= WHAT THE TASK REQUIRES =
Decide whether each statement below agrees with the dataset description, replying yes or no to each and quoting exactly the words that settle it.
1. The essays were scored by hand by university instructors.
2. Some samples were discarded after cleaning and preprocessing.
3. Agreement between multiple human scorers was directly computed.

= EXERCISE TEXT =
= Beginning of Section =
2.2 Dataset Description
The dataset used in this study comprises 500 open-
ended essay responses written in Bahasa Indonesia by
undergraduate students of the Informatics Program at
Universitas Sulawesi Barat. These essays were
collected from actual coursework and assessments
and reflect authentic student writing in an academic
setting. Each essay was manually scored by
university instructors using an ordinal scale ranging
from 1 to 5. Although the specific rubric dimensions
were not standardized across all courses, the scores
generally reflected aspects such as content relevance,
argumentation, coherence, and grammar. These
instructor-assigned scores served as ground truth
labels for supervised training.
In total, the dataset contained 500 data points,
with an average essay length of approximately 20–
120 words. After cleaning and preprocessing, all
samples were retained for model training and
evaluation. A 5-fold cross-validation scheme was
employed, with roughly 100 essays per fold, to ensure
stability and generalizability of the results across data
partitions. Inter-rater agreement was not directly
computed between multiple human scorers; however,
model performance was benchmarked using the
Quadratic Weighted Kappa (QWK) metric to capture
alignment between ordinal predictions and human
scores.
This dataset represents a realistic and domain-
specific resource for advancing Automated Essay
Scoring (AES) research in Bahasa Indonesia.
2.3 Data Preprocessing
The first step in this study involves preprocessing of
Indonesian-language essay texts. This stage is crucial
because raw data often contains noise such as spelling
= End of Section =
= PROVIDED MATERIAL =
= Beginning of Section =
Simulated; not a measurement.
{"formula": "YRhZn", "space_group": "Cmcm", "property": "barrier to an atom's migration", "of": {"atom": "Rh", "mechanism": "interstitial", "path": "the easiest that leads in all three directions"}, "method": {"name": "r²SCAN in a supercell, on paths from nudged elastic bands in the learned potential PET-MAD", "program": "The DFT code, with UPET 0.3.1 and ASE 3.30 for the paths"}, "notes": ["The barrier is the least energy, above the lowest form of one isolated interstitial, at which the hops that were found join into one network in three directions. The energy to make the interstitial, its binding to other defects, and zero-point motion are left out.", "The supercell has 48 atoms and repeats every 9.9 Å, with the crystal's lattice held. The interstitial is neutral, since the crystal is a metal.", "The potential's own values and the hops' lengths come from structures that the learned potential PET-MAD relaxed and DFT didn't. The potential was trained on r²SCAN.", "The limiting hop is that of DFT's path, and needn't be the one that sets the potential's own barrier.", "Fixed settings of the search for hops, unless a run says otherwise: BFGS relaxes the defect's forms to 0.015 eV/Å or for 150 steps, whichever comes first. A band starts with 5 to 9 images between its ends, and has springs of 1 eV/Å² and the improved tangent. FIRE moves it to 0.3 eV/Å or for 25 steps, and then, with its top image climbing and looser limits for the others, to 0.04 eV/Å or for 80 steps. A band that passes a resting place is split there. A top image that hasn't settled is then moved on its own, by BFGS. A hop is given up if its ends relax to other places, if over 0.12 eV/Å is left on its top image, or if an atom jumps over 2.2 Å between images. In a larger cell BFGS relaxes each form and saddle to 0.01 eV/Å or for 110 steps, with a saddle kept from moving along its band. Any band still running 120 minutes into the search is stopped, and so is any relaxation at 180 minutes.", "Fixed settings of DFT's correction of a hop: it takes up to 10 quasi-Newton steps, which start from the potential's force constants and move no atom over 0.2 Å. They end once the next is predicted to change the energy by under 0.02 eV, or 0.06 after the last that is allowed, and that change is added. A saddle whose first forces reach 0.15 eV/Å (rms) is also tested by a step off it."], "caution": "Some of these results are doubtful; see the notes after them.", "structure": {"cell": {"a": 4.118, "b": 9.812, "c": 5.568}, "sites": [["Y", "4c", 0, 0.2912, 0.25], ["Rh", "4c", 0, 0.5848, 0.25], ["Zn", "4a", 0, 0, 0]], "relaxed_in": "r²SCAN", "starting_structure": "a calculated one from the Alexandria database"}, "values": {"barrier_in_all_three_directions_eV": 1.7, "hops_calculated_in_DFT": [{"between": "two like interstitial sites", "atoms_move_by_Å": [3.1, 2.58], "saddle_above_the_lowest_form_eV": 1.7}, {"between": "two like interstitial sites", "length_Å": 5.74, "saddle_above_the_lowest_form_eV": 1.71}, {"between": "two like interstitial sites", "length_Å": 4.01, "direction": "in the bc plane", "saddle_above_the_lowest_form_eV": 1.72}], "neighbours_of_the_atom_that_moves_farthest": {"at_the_limiting_saddle": "1 Y at 2.34 Å and 2 Zn at 2.36 Å", "nearest_other_atom_there": "Rh at 2.51 Å", "nearest_Y_there_had_they_not_moved": "1.72 Å", "nearest_Y_when_it_is_on_its_lattice_site": "5 at 2.88 to 3.04 Å"}, "by_the_learned_potential_alone": {"barrier_in_all_three_directions_without_size_correction_eV": 1.7, "energies_along_the_limiting_hop_without_size_correction_eV": [0.0, 0.29, 0.72, 1.09, 1.5, 1.78, 1.32, 0.39, 0.0], "limiting_hop_bows_by_Å": 0.2}}, "ground_state": {"method": "r²SCAN", "program": "dft", "energy_above_hull_meV_per_atom": 16, "magnetic_order": "none"}, "notes_on_the_results": {"notes": ["As the potential relaxes it in this supercell, without DFT, the interstitial is at (0.00, 0.15, 0.75), with 2 Zn at 2.43 Å and 3 Y at 2.51 to 2.90 Å.", "The path also needs 1 other kind of hop, with a lower saddle, which this calculation left to the potential.", "The barrier isn't corrected for the strain between the defect and its periodic copies, which is often worth 0.1 eV. The potential's correction, from a cell of 288 atoms (19.4 Å), wasn't applied, since not every form and saddle could be followed into that cell.", "On the potential's interstitial and saddle, r²SCAN found forces of 0.11 eV/Å (rms). Relaxing them in r²SCAN moved atoms by up to 0.09 Å. That took 1 step for the interstitial and 1 step for the saddle.", "The easiest path, which crosses the crystal in the ac plane, takes 0.77 eV with a size correction, by a calculation that rests partly on structures which only the potential relaxed.", "In the supercell the potential has 0.98 eV for the saddle that limits its own easiest path, and on the same structures, with no atom moved, a second potential, PET-OMat, has 0.89 eV.", "The search follows a limited number of forms and hops, and can miss a lower path. Of 14 candidate hops, all were followed to a saddle, and 4 of those proved to be several hops in a row.", "The remaining notes are on the crystal's structure and ground state.", "The crystal lies 16 meV per atom above another structure of this formula, one from the Materials Project in space group Pnma."]}, "run_times": {"this_property": ["The learned potential PET-MAD, relaxations and nudged elastic bands for an interstitial's hops (49 atoms, at least 14 paths, minima and saddles relaxed again with 289 atoms): 33 min on 16 vCPUs (AMD EPYC).", "The learned potential PET-MAD, finite-difference Hessian to precondition DFT's steps, 4 runs (49 atoms): 29 to 50 s each on 4 vCPUs (AMD EPYC), summing to 2.7 min.", "r²SCAN single point, 8 runs (49 atoms, 75 k-points): 1.9 to 5.0 min each on 16 vCPUs, summing to 25 min.", "Together these used 16 vCPU-hours."]}}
= End of Section =
= ANSWER TO THIS EXERCISE =
1. Yes: "Each essay was manually scored by university instructors"
2. No: "After cleaning and preprocessing, all samples were retained"
3. No: "Inter-rater agreement was not directly computed between multiple human scorers"